The point of division

Firstly, it needs to be recognised that there is a dividing point in the novel with the death of Catherine and the birth of her daughter. This could be seen as occurring at Chapter 16 with Catherine’s burial. An alternative is to wait until the end of Chapter 17 which then includes another birth (Linton) and another death (Hindley), as well as Isabella running away. Following these events there is a twelve year gap before those of the next chapter, which provides an obvious break. (The novel’s initial two volume publication did not recognise either of these points, breaking off the narrative at the end of Chapter 14 and restarting at Chapter 15.)

Two stories

If we examine Wuthering Heights as a novel of two halves, interesting patterns emerge:

  • The first part can be seen as providing the motivations for Heathcliff’s revenge, which we see him carrying out in the second part
  • It is also possible to see the first part as the story of Heathcliff and Catherine, and the second part as the story of Cathy and Hareton. This works in part, though Hareton is hardly a major figure through most of the second half.
  • It is perhaps better to see the two parts as the stories of the two Catherines. This then draws attention to the comparisons between their stories and their characters. When Nelly outlines the similarities and differences which Cathy has to her mother at the beginning of Chapter 18, it serves to focus the reader’s attention on the start of the fresh story.
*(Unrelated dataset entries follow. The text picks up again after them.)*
Estimates, from a fitted model

Columns: ML-estimated bandgap [eV]; ML-estimated static dielectric constant
NaIn0.82Fe0.18O2 (space group #166) 2.75, 12.3
La5Zn5.57Cd0.43O4S7 2.72, 20.1
K6Tl7Sb7Se17 1.43, 24.4
MnH2NCl2 3.90, 6.3
Sr0.97Ca0.03TiO3 (space group #99) 3.26, 480
Ca0.03K2Cd0.97O2 2.80, 9.5
VBrN (space group #59) 1.15, 11.5
HoTlSe2 1.50, 23.1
ML estimates

* Y2PdZn7 (P-4m2): ML-DFT-r2SCAN plasmonic quality −ε1/ε2 at 633 nm 1.65
* Hf6ScMn3N12 (P6/mmm): ML-DFT-r2SCAN plasmonic quality −ε1/ε2 at 633 nm 0.01
* MgAl4ZnIn2 (P4/mmm): ML-DFT-r2SCAN plasmonic quality −ε1/ε2 at 633 nm 1.51
* Mg3Zn3Ni15PdSe6 (P1): ML-DFT-r2SCAN plasmonic quality −ε1/ε2 at 633 nm 0.22
* MoAs (P-6m2): ML-DFT-r2SCAN plasmonic quality −ε1/ε2 at 633 nm 0.00
* Ba3Sr2TiAl2 (Fmm2): ML-DFT-r2SCAN plasmonic quality −ε1/ε2 at 633 nm 0.37
* Ba2O5Al5 (Amm2): ML-DFT-r2SCAN plasmonic quality −ε1/ε2 at 633 nm 0.00
* IrCuAl2 (P4/mmm): ML-DFT-r2SCAN plasmonic quality −ε1/ε2 at 633 nm 0.39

According to ML-r2SCAN with HSE06 band edges, interstitial Y in YSF (P4/nmm) (in the growth that favours it most) (remark: further charges may be stable) has a formation energy with the Fermi level at midgap of 3.58 eV. According to an ML model of the study of a defect (r2SCAN, against HSE06's band edges), the Pt_{i} defect in GeS2 (I-42d, #122) (remark: further charges may be stable) has a formation energy of the defect with the Fermi level at mid-gap, under growth conditions that favour it of 1.96 eV. At the ML-r2SCAN with HSE06 band edges level, the F_{O} defect in V2SrO6 (C2/m, #12) (in the growth that favours it most) (remark: further charges may be stable) shows a formation energy with the Fermi level at midgap of -0.03 eV. According to an ML model of the study of a defect (r2SCAN+rVV10, against HSE06's band edges), the H_{i} defect in Cd3Se2S (Cc, #9) (remark: further charges may be stable) has a formation energy of the defect with the Fermi level at mid-gap, under growth conditions that favour it of 1.28 eV. According to ML-r2SCAN with HSE06 band edges, the H_{i} defect in CaSi4O9 (P-6c2, #188) (in the growth that favours it most) (remark: further charges may be stable) has a formation energy with the Fermi level at midgap of 1.54 eV. According to ML-r2SCAN with HSE06 band edges, O vacancy in NaSiB3O7 (P21) (in the growth that favours it most) (remark: further charges may be stable) has a formation energy with the Fermi level at midgap of 2.02 eV. According to ML-r2SCAN+rVV10 with HSE06 band edges, the V_{Ag} defect in BiGaAg2Te4 (I-4, #82) (in the growth that favours it most) (remark: further charges may be stable) has a formation energy with the Fermi level at midgap of -0.10 eV. According to ML-r2SCAN with HSE06 band edges, the O_{i} defect in Ba2Ge3O8 (C2/m, #12) (in the growth that favours it most) (remark: further charges may be stable) has a formation energy with the Fermi level at midgap of 1.98 eV.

Estimates, from a fitted model

Columns: ML-estimated band gap energy [eV]; ML-estimated Debye temperature Θ_D [K]; ML-estimated thermal conductivity [W/(m K)]; ML-estimated melting temperature T_m [kelvins]
CsHf0.57W1.43O6 is 3.50, 280, 1.62, 1514
Cd4Fe3Cu3HgTe11 is 0.71, 175, 1.75, 990
CsNaCu3Pt2O7 is 0.85, 252, 2.62, 1326
NaGaW2O8 [P2/c] is 3.96, 363, 2.71, 1313
RbInSe0.25Te2.75O8 is 3.90, 232, 1.05, 1071
Cs0.95Rb0.05BaAsS4 is 2.93, 168, 0.81, 1021
Sr2In2S6 is 2.22, 261, 1.18, 1234
La3InSn0.05Ge0.45S7 is 2.53, 274, 0.95, 1552
Co0.01Bi2Se2S0.2O0.8 is 0.61, 171, 0.62, 955
Er0.9Fe0.1V2BiO8 is 2.29, 355, 2.22, 1474
CaGa2Te4 is 1.01, 179, 1.07, 1149
Ti0.4Ge0.6CdO3 is 3.49, 413, 2.12, 1461
Hf0.25Sn0.75O2 is 4.20, 530, 26.8, 2214
BaRbCO3F is 6.24, 270, 1.17, 1287
Pr0.96La0.04Br3 is 4.74, 172, 0.60, 995
Tl3Ta2AsSe11 is 1.17, 139, 0.54, 904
{"compound": "1L-PbI₂ contacted by NiSi₂(111)", "method": "ML-r2SCAN+rVV10", "unrelaxed work of separation [J/m²]": 0.24}
{"compound": "1L-ZrNCl contacted by Ru(101̄1)", "method": "ML-r2SCAN+rVV10", "unrelaxed work of separation [J/m²]": 0.52}
{"compound": "1L-Bi₂Te₃ contacted by Td-WTe₂", "method": "ML-r2SCAN+rVV10", "unrelaxed work of separation [J/m²]": 0.25}
{"compound": "1L-PtSe₂ contacted by Nb₂CS₂", "method": "ML-r2SCAN+rVV10", "unrelaxed work of separation [J/m²]": 0.31}
{"compound": "1L-PtTe₂ contacted by HfSiS", "method": "ML-r2SCAN+rVV10", "unrelaxed work of separation [J/m²]": 0.32}
{"compound": "monolayer ZrSe2 on Re(0001)", "method": "ML-r2SCAN+rVV10", "unrelaxed work of separation [J/m²]": 1.47}
{"compound": "1L-SnSe₂ contacted by In(001)", "method": "ML-r2SCAN+rVV10", "unrelaxed work of separation [J/m²]": 1.26}
{"compound": "1L-SnSe₂ contacted by PdTe₂", "method": "ML-r2SCAN+rVV10", "unrelaxed work of separation [J/m²]": 0.29}
{"compound": "monolayer PtSe2 on TaC(100)", "method": "ML-r2SCAN+rVV10", "unrelaxed work of separation [J/m²]": 1.10}
{"compound": "1L-SnSe₂ contacted by Os(0001)", "method": "ML-r2SCAN+rVV10", "unrelaxed work of separation [J/m²]": 5.05}
{"compound": "1L-α-In₂Se₃ (tetrahedral In down) contacted by Ru(0001)", "method": "ML-r2SCAN+rVV10", "unrelaxed work of separation [J/m²]": 2.20}
{"compound": "1L-PdSe₂ contacted by Cu(100)", "method": "ML-r2SCAN+rVV10", "unrelaxed work of separation [J/m²]": 2.01}
{"compound": "1L-BiOBr contacted by PdBi₂", "method": "ML-r2SCAN+rVV10", "unrelaxed work of separation [J/m²]": 0.28}
{"compound": "1L-WSSe (Se side down) contacted by Rh(111)", "method": "ML-r2SCAN+rVV10", "unrelaxed work of separation [J/m²]": 1.23}
{"compound": "1L-ZrS₂ contacted by Ir(111)", "method": "ML-r2SCAN+rVV10", "unrelaxed work of separation [J/m²]": 1.67}
{"compound": "1L-Bi₂Se₃ contacted by Ti(112̄0)", "method": "ML-r2SCAN+rVV10", "unrelaxed work of separation [J/m²]": 6.17}
{"compound": "1L-WSe₂ contacted by Ti₂CCl₂", "method": "ML-r2SCAN+rVV10", "unrelaxed work of separation [J/m²]": 0.29}
{"compound": "1L-WSe₂ contacted by Ru(101̄0)", "method": "ML-r2SCAN+rVV10", "unrelaxed work of separation [J/m²]": 1.32}
{"compound": "monolayer MoTe2 on Pt3Sn(111)", "method": "ML-r2SCAN+rVV10", "unrelaxed work of separation [J/m²]": 1.14}
{"compound": "1L-Bi₂Se₃ contacted by Ti(101̄1)", "method": "ML-r2SCAN+rVV10", "unrelaxed work of separation [J/m²]": 5.96}
{"compound": "1L-α-In₂Se₃ (octahedral In down) contacted by Ni(100)", "method": "ML-r2SCAN+rVV10", "unrelaxed work of separation [J/m²]": 4.27}
{"compound": "monolayer ZrS3 on Ru(0001)", "method": "ML-r2SCAN+rVV10", "unrelaxed work of separation [J/m²]": 2.99}
{"compound": "monolayer Bi2Se3 on Al(100)", "method": "ML-r2SCAN+rVV10", "unrelaxed work of separation [J/m²]": 0.55}
{"compound": "1L-MoS₂ contacted by WSi₂(110)", "method": "ML-r2SCAN+rVV10", "unrelaxed work of separation [J/m²]": 0.95}
{"compound": "1L-GaTe contacted by IrO₂(110)", "method": "ML-r2SCAN+rVV10", "unrelaxed work of separation [J/m²]": 0.65}
{"compound": "1L-PdSe₂ contacted by V(110)", "method": "ML-r2SCAN+rVV10", "unrelaxed work of separation [J/m²]": 5.47}
{"compound": "1L-SnSe contacted by NiSi₂(111)", "method": "ML-r2SCAN+rVV10", "unrelaxed work of separation [J/m²]": 0.98}
{"compound": "monolayer α-In2Se3 (tetrahedral In down) on NiSi2(111)", "method": "ML-r2SCAN+rVV10", "unrelaxed work of separation [J/m²]": 0.29}
{"compound": "1L-arsenene contacted by Pb(111)", "method": "ML-r2SCAN+rVV10", "unrelaxed work of separation [J/m²]": 0.41}
{"compound": "monolayer ZrNCl on ZrSiTe", "method": "ML-r2SCAN+rVV10", "unrelaxed work of separation [J/m²]": 0.22}
{"compound": "monolayer WSe2 on RuO2(110)", "method": "ML-r2SCAN+rVV10", "unrelaxed work of separation [J/m²]": 0.42}
{"compound": "1L-GaSe contacted by Cr(100)", "method": "ML-r2SCAN+rVV10", "unrelaxed work of separation [J/m²]": 4.18}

Approximate values from a learned model for materials that may not exist

crystal  space group  method  absorption of a small sphere in water (700 to 1350 nm) [μm²/μm³]
Mn3Zn8FePd4  #160  ML-r2SCAN  5.15
Sr28MnCo8Ni21Ag7  #217  ML-r2SCAN  6.75
Ag2Rh3TeS6  #38  ML-r2SCAN  3.71
Hf6Mg3CoBi4P  #51  ML-r2SCAN+rVV10  4.72
AgV2  #129  ML-r2SCAN  3.57
MgPt3Au12  P4/mmm  ML-r2SCAN  4.82
Zr3Cu2Sc3  #189  ML-r2SCAN  4.74
IrFeGeIn  #216  ML-r2SCAN  5.21
Te5Ag2Bi5  #12  ML-r2SCAN+rVV10  3.44
IrSnBi  #166  ML-r2SCAN+rVV10  6.02
Mg5Ir4Al4  #87  ML-r2SCAN  5.12
Ba3SrBi4Sb3Pt8  #139  ML-r2SCAN+rVV10  6.61
TiMnTe  P4/nmm  ML-r2SCAN+rVV10  5.14
Ni2PdCu  #123  ML-r2SCAN  3.51
Sc3In3Ga6Ir2Pd4  #36  ML-r2SCAN  5.40
Pd3Cu3Al2  #47  ML-r2SCAN  3.95
Ir4Sb3Ge  #6  ML-r2SCAN  5.00
Ba4MnCoIr  #150  ML-r2SCAN  7.66
InIrMgZn  #119  ML-r2SCAN  6.74
Co2NiInC  #123  ML-r2SCAN  5.77
Hf3Ru3Pt2  #47  ML-r2SCAN  4.83
CaMg8  #139  ML-r2SCAN  1.60
La2Au9Zn3  #21  ML-r2SCAN  4.47
Mg8Si2In3  #65  ML-r2SCAN  3.98
Co2ZnGa  #139  ML-r2SCAN  5.57
PtAu2Al2  #129  ML-r2SCAN  3.96
Pa2FeCoSi2Ge2  #160  ML-r2SCAN  4.24
Ti2V3Al  #166  ML-r2SCAN  4.32
Y3HfMg18Ti2  #26  ML-r2SCAN  4.12
Pd2Te3S  #12  ML-r2SCAN+rVV10  4.11
NiPd8Cu2  C2/m  ML-r2SCAN  3.15
Y5SnP3  #193  ML-r2SCAN  8.01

Properties predicted by machine learning for possibly hypothetical materials:

compound & functional & remark & formation energy [eV/atom] \\
\hline
non-crystalline Si-H-N-O (26 at.% H, 10 at.% N and 4 at.% O, balance Si, density 1.809 g/cm³) & ML-r²SCAN+rVV10 & a learned potential made the glass & -0.1 \\
amorphous Ta70Hf18Sc12 oxide & ML-r²SCAN+rVV10 & a learned potential made the glass & -3.2 \\
non-crystalline Se-Sb-As-S (17 at.% Sb, 12 at.% As and 12 at.% S, balance Se) & ML-r²SCAN+rVV10 & a learned potential made the glass & -0.1 \\
amorphous Te44La42Hf14 oxide & ML-r²SCAN+rVV10 & a learned potential made the glass & -2.6 \\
Hf4TiCo4O18 (C2/m)
functional: ML-r2SCAN+U+rVV10
E(VB) − E(VB−1) in the spin channel of the valence-band maximum: 0.033 eV

TiNa2UCl8 (P2/m)
functional: ML-r2SCAN+rVV10
E(VB) − E(VB−1) in the spin channel of the valence-band maximum: 0.135 eV

EuLa2F8 (Cm)
functional: ML-r2SCAN meta-GGA
E(VB) − E(VB−1) in the spin channel of the valence-band maximum: 0.007 eV

AlNiO4 (C2/c)
functional: ML-r2SCAN+U
E(VB) − E(VB−1) in the spin channel of the valence-band maximum: 0.022 eV

Mn2OCl2 (P-3m1)
functional: ML-r2SCAN+rVV10
E(VB) − E(VB−1) in the spin channel of the valence-band maximum: 0.015 eV

Ca2CoNb2O8 (P-1)
functional: ML-r2SCAN+U
E(VB) − E(VB−1) in the spin channel of the valence-band maximum: 0.044 eV

EuGaMoSClO7 (P4/nmm)
functional: ML-r2SCAN+U
E(VB) − E(VB−1) in the spin channel of the valence-band maximum: 0.003 eV

SrFe2I8 (C2/m)
functional: ML-r2SCAN+U+rVV10
E(VB) − E(VB−1) in the spin channel of the valence-band maximum: 0.011 eV

Ge14H28CuN2O12Se2 (P-1)
functional: ML-r2SCAN+rVV10
E(VB) − E(VB−1) in the spin channel of the valence-band maximum: 0.334 eV

HgMgCr4Se8 (F-43m)
functional: ML-r2SCAN meta-GGA
E(VB) − E(VB−1) in the spin channel of the valence-band maximum: 0.000 eV

In2PuBr4F2 (C2/m)
functional: ML-r2SCAN+rVV10
E(VB) − E(VB−1) in the spin channel of the valence-band maximum: 0.175 eV

KZnNiClO6 (P312)
functional: ML-r2SCAN+U
E(VB) − E(VB−1) in the spin channel of the valence-band maximum: 0.008 eV

Ba6PbPu2O12Cl2 (P-3m1)
functional: ML-r2SCAN meta-GGA
E(VB) − E(VB−1) in the spin channel of the valence-band maximum: 0.027 eV

CdV3O8 (P1)
functional: ML-r2SCAN+U
E(VB) − E(VB−1) in the spin channel of the valence-band maximum: 0.570 eV

Sr6Co5O15 (R32)
functional: ML-r2SCAN+U
E(VB) − E(VB−1) in the spin channel of the valence-band maximum: 0.006 eV

C34H26Co2N8O10 (P-1)
functional: ML-r2SCAN+rVV10
E(VB) − E(VB−1) in the spin channel of the valence-band maximum: 0.044 eV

IrScAg$_{2}$ (P4/mmm) by ML-r2SCAN → interband contribution to ε$_{2}$ at 1 eV 29.6
Sr2NiRh3 (R-3m) by ML-r2SCAN → interband contribution to ε$_{2}$ at 1 eV 50.1
ZrGaW2 (P4/mmm) by ML-r2SCAN → interband contribution to ε$_{2}$ at 1 eV 35.2
Hf$_{6}$NiSe$_{2}$ (P$\bar{6}$2m) by ML-r2SCAN → interband contribution to ε$_{2}$ at 1 eV 36.9
Fe$_{2}$RuPt (P4/mmm) by ML-r2SCAN → interband contribution to ε$_{2}$ at 1 eV 52.3
Mg2Ni3As (P63/mmc) by ML-r2SCAN → interband contribution to ε$_{2}$ at 1 eV 35.9
Ga$_{4}$Cu$_{2}$Ag (R$\bar{3}$m) by ML-r2SCAN → interband contribution to ε$_{2}$ at 1 eV 41.9
Ti$_{3}$AlN (C2/m) by ML-r2SCAN → interband contribution to ε$_{2}$ at 1 eV 34.0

Cu₂NiAl (space group Pmmn) | ML-r2SCAN | log moment slope with log volume: 4.90
NbCrP (space group Pnma) | ML-r2SCAN | log moment slope with log volume: 2.71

# ML estimates (not calculations)

crystal & space group & theory & remark & result \\
\hline
amorphous Ge51Si49 oxynitride with 37% N & - & ML-r2SCAN with HSE06's shift & a learned potential made the glass; this method failed a lab check & predicted E$_g$ (Tauc) 4.07 eV \\
TaN(10$\bar{1}$0) (P$\bar{6}$2m)/hexagonal MoS$_2$(0001) & - & ML-r2SCAN+rVV10 with HSE06 band edges & this method failed a lab check & electron injection barrier 0.48 eV \\
AlN(10$\bar{1}$0)/Er interface & - & ML-r²SCAN & - & interface energy per unit area 0.31 J m⁻² \\
NbLaN & P4/nmm, no. 129 & ML-r²SCAN & - & ħω_p (r²SCAN) 4.28 eV \\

formula	symmetry	system	theory	surface energy [J/m2]
BaNi2As2	I4/mmm	(101) surface	ML-DFT (r2SCAN)	0.74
Estimates, from a fitted model

Each compound, then its ML-estimated bandgap [eV]
KZn2NdBr2O3: 4.89
Mg₁.₂₂Cd₁.₇₈P₂: 1.33
CsMnCl₀.₂₈Br₂.₇₂: 4.39
Cs₂AgBi₀.₄₁Sb₀.₅₉Br₆: 2.14
ZrEuKO₄: 3.69
Cd₂BiNb₀.₉₈Ta₀.₀₂O₆: 2.87
HgSb₄O₇: 2.82
NbNdS₄: 1.57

Neural-network predictions for real and hypothetical materials (not first-principles results).

We ran ML-r²SCAN+rVV10 on AmBrCl (space group Pnma) and found that its ΔH_f (incl. SOC) is -2.29 eV/atom.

Predictions of a model fitted to DFT for real and hypothetical materials.

Q: What does ML-r²SCAN+rVV10 give for Al0.74Y0.14B0.12OxNy glass (N/(N+O) = 0.49) (remark: a learned potential made the glass)?
A: The formation energy is -2.27 eV/atom.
Learned estimates of DFT results for materials that may not exist (not simulated directly):

Task: estimate the ML-DFT-r2SCAN result for Ir₂CoCa₂ (Immm).
Answer: ε_2 at 1.25 eV excluding the intraband (Drude) term 17.2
ML estimates for known or invented materials (not simulated directly):

ML-r²SCAN predicts that VNi2Ga on GaP(001) has an interface energy of 0.55 J/m².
formula; space group; theory; Debye characteristic temperature from the first moment of the phonon spectrum [K]
KNa3Sr6TaCl3O20; P21/c; ML-r²SCAN; 656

ML estimates for known or invented materials (not first-principles results):

According to ML-r²SCAN+rVV10 with HSE06 band edges, Pnma Ni2Si(001) on Pnma MoO3(100) (remark: this method failed a lab check) has an electron barrier of 0.22 eV.
At the ML-r²SCAN+rVV10 with HSE06 band edges level, a fcc Al(100)/cubic BaO(100) stack (remark: this method failed a lab check) shows an electron barrier of 0.41 eV.
According to ML-r²SCAN+rVV10 with HSE06 band edges, P63/mmc PtSb(10-10) on Pm-3m BaSnO3(100) (remark: this method failed a lab check) has an electron barrier of 0.06 eV.
According to ML-r²SCAN+rVV10 with HSE06 band edges, a rock-salt LaBi(100)/rhombohedral Sb2TeSe2(0001) stack (remark: this method failed a lab check) has an electron barrier of -0.28 eV.
According to ML-r²SCAN+rVV10 with HSE06 band edges, a cubic TiN(100)/wolframite InNbO4(110) stack (remark: this method failed a lab check) has an electron barrier of 0.93 eV.
According to ML-r²SCAN+rVV10 with HSE06 band edges, a hexagonal Ru(10-11)/tetragonal InGaAs2(001) [zincblende (100)] stack, coincidence cell 4 (remark: this method failed a lab check) has an electron barrier of 0.12 eV.
At the ML-r²SCAN+rVV10 with HSE06 band edges level, a tetragonal Sn(100)/orthorhombic NaAlF4(010) stack (remark: this method failed a lab check) shows an electron barrier of 3.52 eV.
According to ML-r²SCAN+rVV10 with HSE06 band edges, a tetragonal PdHg(101)/trirutile MgTa2O6(100) stack (remark: this method failed a lab check) has an electron barrier of 0.63 eV.
At the ML-r²SCAN+rVV10 with HSE06 band edges level, a hexagonal WC(10-10)/cubic ZnAl2O4(100) stack, coincidence cell 3 (remark: this method failed a lab check) shows an electron barrier of 2.21 eV.
According to ML-r²SCAN+rVV10 with HSE06 band edges, a rhombohedral Bi(01-12)/orthorhombic Ag3PS4(100) stack, coincidence cell 2 (remark: this method failed a lab check) has an electron barrier of 0.96 eV.
According to ML-r²SCAN+rVV10 with HSE06 band edges, a hexagonal Mg(0001)/CuYSe2(101) [I-42d] stack (remark: this method failed a lab check) has an electron barrier of 0.58 eV.
At the ML-r²SCAN+rVV10 with HSE06 band edges level, Fm-3m InTe(111) on P4/nmm SrZrN2(001) (remark: this method failed a lab check) shows an electron barrier of 0.98 eV.
At the ML-r²SCAN+rVV10 with HSE06 band edges level, Fm-3m Pt(111) on R-3m Ba3P2O8(0001) (remark: this method failed a lab check) shows an electron barrier of 5.46 eV.
According to ML-r²SCAN+rVV10 with HSE06 band edges, a fcc Ag(100)/tetragonal Na2HgO2(110) stack (remark: this method failed a lab check) has an electron barrier of 0.44 eV.
At the ML-r²SCAN+rVV10 with HSE06 band edges level, Fm-3m Ag(111) on I41/amd ZrGeO4(100) (remark: this method failed a lab check) shows an electron barrier of 1.57 eV.
At the ML-r²SCAN+rVV10 with HSE06 band edges level, a cubic TbHg(100)/orthorhombic Sb2Se3(100) stack (remark: this method failed a lab check; 4f levels left out) shows an electron barrier of 0.43 eV.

Criticisms of the ‘two part’ novel

By dividing Wuthering Heights in this way, attention is drawn to the fact that the second half can simply be seen as a repetition of the first, and a less powerful one at that. Indeed, at least one film version of the novel finishes with Catherine’s death. The reader wonders whether disaster and suffering will be repeated in the second half as characters and events seem to mirror each other.

The two-part structure is based largely on doubling of characters, a familiar Gothic device. (See Characterisation: Doubling characters). However, Heathcliff is a constant presence throughout both parts, and this can be seen as a unifying device by Brontë.